Kalkine Media -
Highlights
- To support higher prices in 2023, numerous oil-producing nations have reduced their production capacities.
- CNQ stock has a dividend yield of 4.39 per cent
- Enerflex and Exterran merged in October of last year to become an integrated business
Canadian energy companies have lagged behind the wider markets in recent months as oil prices have declined after a spectacular year in 2022. To support higher prices in 2023, numerous oil-producing nations, including Saudi Arabia, have reduced their production capacities.
This year, oil equities may experience volatility due to the energy sector's strong cyclicality, particularly if recessionary fears materialise. But if you want exposure to the energy sector while exercising prudence, you can think about exploring diverse TSX oil equities.
Here are two Canadian energy stocks and see how they have performed:
Canadian Natural Resources (TSX: TSX:CNQ) It is one of the largest energy companies in Canada, and CNQ stock has a dividend yield of 4.39 per cent. Canadian Natural last announced a quarterly dividend of C$ 0.9 per share.
Canadian Natural achieved solid financial results in 2022 as its net earnings jumped to C$ 10.9 billion from C$ 7.66 billion in 2021. Meanwhile, the basic earnings per share increased to C$ 9.64 compared to C$ 6.4 apiece in the same comparable period.
In 2022, the cash flows from operating activities amounted to C$ 19.39 billion, up from C$ 14.47 billion in 2021.
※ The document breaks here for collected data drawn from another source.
Relaxed crystal structures

CsNaO (R-3m), relaxed in r2SCAN+rVV10:
{"group": "R-3m", "cell": {"a": 3.969, "c": 29.615}, "sites": [["Cs", "6c", 0, 0, 0.1062], ["Na", "6c", 0, 0, 0.3594], ["O", "6c", 0, 0, 0.2803]]}

RbNaO (R-3m), relaxed in r2SCAN+rVV10:
{"group": "R-3m", "cell": {"a": 4.018, "c": 26.006}, "sites": [["Rb", "6c", 0, 0, 0.1113], ["Na", "6c", 0, 0, 0.3626], ["O", "6c", 0, 0, 0.2731]]}

RbNa3O2 (R-3m), relaxed in r2SCAN+rVV10:
{"group": "R-3m", "cell": {"a": 3.928, "c": 45.796}, "sites": [["Rb", "6c", 0, 0, 0.2002], ["Na", "6c", 0, 0, 0.3161], ["Na", "6c", 0, 0, 0.4187], ["Na", "6c", 0, 0, 0.0513], ["O", "6c", 0, 0, 0.3675], ["O", "6c", 0, 0, 0.1029]]}

KNaCaO2 (P-3m1), relaxed in r2SCAN+rVV10:
{"group": "P-3m1", "cell": {"a": 3.599, "c": 15.953}, "sites": [["K", "2d", "1/3", "2/3", 0.3572], ["Na", "2d", "1/3", "2/3", 0.949], ["Ca", "2c", 0, 0, 0.1889], ["O", "2d", "1/3", "2/3", 0.1051], ["O", "2d", "1/3", "2/3", 0.7308]]}

K2Na4Sr12O15 (P-3m1), relaxed in r2SCAN+rVV10:
{"group": "P-3m1", "cell": {"a": 3.679, "c": 47.357}, "sites": [["K", "2d", "1/3", "2/3", 0.4697], ["Na", "2c", 0, 0, 0.4243], ["Na", "2d", "1/3", "2/3", 0.6092], ["Sr", "2d", "1/3", "2/3", 0.9689], ["Sr", "2c", 0, 0, 0.0932], ["Sr", "2d", "1/3", "2/3", 0.1553], ["Sr", "2d", "1/3", "2/3", 0.7825], ["Sr", "2c", 0, 0, 0.2796], ["Sr", "2d", "1/3", "2/3", 0.3417], ["O", "1a", 0, 0, 0], ["O", "2d", "1/3", "2/3", 0.0621], ["O", "2d", "1/3", "2/3", 0.8757], ["O", "2c", 0, 0, 0.1864], ["O", "2d", "1/3", "2/3", 0.2485], ["O", "2d", "1/3", "2/3", 0.6893], ["O", "2c", 0, 0, 0.3726], ["O", "2d", "1/3", "2/3", 0.5579]]}

Na2Li4Mg10O13 (R-3m), relaxed in r2SCAN+rVV10:
{"group": "R-3m", "cell": {"a": 3.024, "c": 108.626}, "sites": [["Na", "6c", 0, 0, 0.1476], ["Li", "6c", 0, 0, 0.216], ["Li", "6c", 0, 0, 0.4632], ["Mg", "6c", 0, 0, 0.3444], ["Mg", "6c", 0, 0, 0.0332], ["Mg", "6c", 0, 0, 0.2779], ["Mg", "6c", 0, 0, 0.4109], ["Mg", "6c", 0, 0, 0.0997], ["O", "3a", 0, 0, 0], ["O", "6c", 0, 0, 0.3112], ["O", "6c", 0, 0, 0.3776], ["O", "6c", 0, 0, 0.0664], ["O", "6c", 0, 0, 0.2447], ["O", "6c", 0, 0, 0.4441], ["O", "6c", 0, 0, 0.1975]]}

K2Na4Ca18O21 (P-3m1), relaxed in r2SCAN+rVV10:
{"group": "P-3m1", "cell": {"a": 3.43, "c": 64.264}, "sites": [["K", "2d", "1/3", "2/3", 0.4609], ["Na", "2c", 0, 0, 0.4243], ["Na", "2d", "1/3", "2/3", 0.6022], ["Ca", "2d", "1/3", "2/3", 0.9787], ["Ca", "2c", 0, 0, 0.0638], ["Ca", "2d", "1/3", "2/3", 0.1064], ["Ca", "2d", "1/3", "2/3", 0.851], ["Ca", "2c", 0, 0, 0.1915], ["Ca", "2d", "1/3", "2/3", 0.2341], ["Ca", "2d", "1/3", "2/3", 0.7233], ["Ca", "2c", 0, 0, 0.3193], ["Ca", "2d", "1/3", "2/3", 0.3619], ["O", "1a", 0, 0, 0], ["O", "2d", "1/3", "2/3", 0.0426], ["O", "2d", "1/3", "2/3", 0.9149], ["O", "2c", 0, 0, 0.1277], ["O", "2d", "1/3", "2/3", 0.1702], ["O", "2d", "1/3", "2/3", 0.7872], ["O", "2c", 0, 0, 0.2553], ["O", "2d", "1/3", "2/3", 0.2979], ["O", "2d", "1/3", "2/3", 0.6596], ["O", "2c", 0, 0, 0.3829], ["O", "2d", "1/3", "2/3", 0.5622]]}

K2Na4Sr12O15 (P-3m1), relaxed in vdW-DF-cx:
{"group": "P-3m1", "cell": {"a": 3.679, "c": 48.604}, "sites": [["K", "2d", "1/3", "2/3", 0.4605], ["Na", "2c", 0, 0, 0.4152], ["Na", "2d", "1/3", "2/3", 0.6191], ["Sr", "2d", "1/3", "2/3", 0.9698], ["Sr", "2c", 0, 0, 0.0907], ["Sr", "2d", "1/3", "2/3", 0.1512], ["Sr", "2d", "1/3", "2/3", 0.7883], ["Sr", "2c", 0, 0, 0.2722], ["Sr", "2d", "1/3", "2/3", 0.3326], ["O", "1a", 0, 0, 0], ["O", "2d", "1/3", "2/3", 0.0605], ["O", "2d", "1/3", "2/3", 0.879], ["O", "2c", 0, 0, 0.1815], ["O", "2d", "1/3", "2/3", 0.2419], ["O", "2d", "1/3", "2/3", 0.6976], ["O", "2c", 0, 0, 0.3626], ["O", "2d", "1/3", "2/3", 0.5674]]}

K2Na4Sr12O15 (I4/mmm), relaxed in r2SCAN+rVV10:
{"group": "I4/mmm", "cell": {"a": 3.661, "c": 81.398}, "sites": [["K", "4e", 0, 0, 0.0457], ["Na", "8g", 0, 0.5, 0.0171], ["Sr", "4e", 0, 0, 0.423], ["Sr", "4e", 0, 0, 0.1084], ["Sr", "4e", 0, 0, 0.3601], ["Sr", "4e", 0, 0, 0.1713], ["Sr", "4e", 0, 0, 0.2972], ["Sr", "4e", 0, 0, 0.2343], ["O", "2a", 0, 0, 0], ["O", "4e", 0, 0, 0.4655], ["O", "4e", 0, 0, 0.078], ["O", "4e", 0, 0, 0.392], ["O", "4e", 0, 0, 0.14], ["O", "4e", 0, 0, 0.3287], ["O", "4e", 0, 0, 0.2028], ["O", "4e", 0, 0, 0.2657]]}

Enerflex Ltd . (TSX:EFX) (TSX: EFX) It has a market worth of C$ 1 billion, and provides energy infrastructure and energy transition solutions to natural gas markets in the Americas, Europe, and Asia.
For all products, it also offers aftermarket components and services. In addition, clients can lease or buy-own-operate-maintain Enerflex-owned engineered systems and integrated turnkey products.
Enerflex and Exterran merged in October of last year to become an integrated business that offers solutions for energy infrastructure and transition.
In Q4 2022, the revenue of the company was C$ 689.8 million compared to C$ 321.3 million in Q4 2021. Meanwhile, the gross margin increased to C$ 126.8 million from C$ 55.3 million in the same period.
Please note, the above content constitutes a very preliminary observation based on the industry and is of limited scope without any in-depth fundamental valuation or technical analysis. Any interest in stocks or sectors should be thoroughly evaluated taking into consideration the associated risks.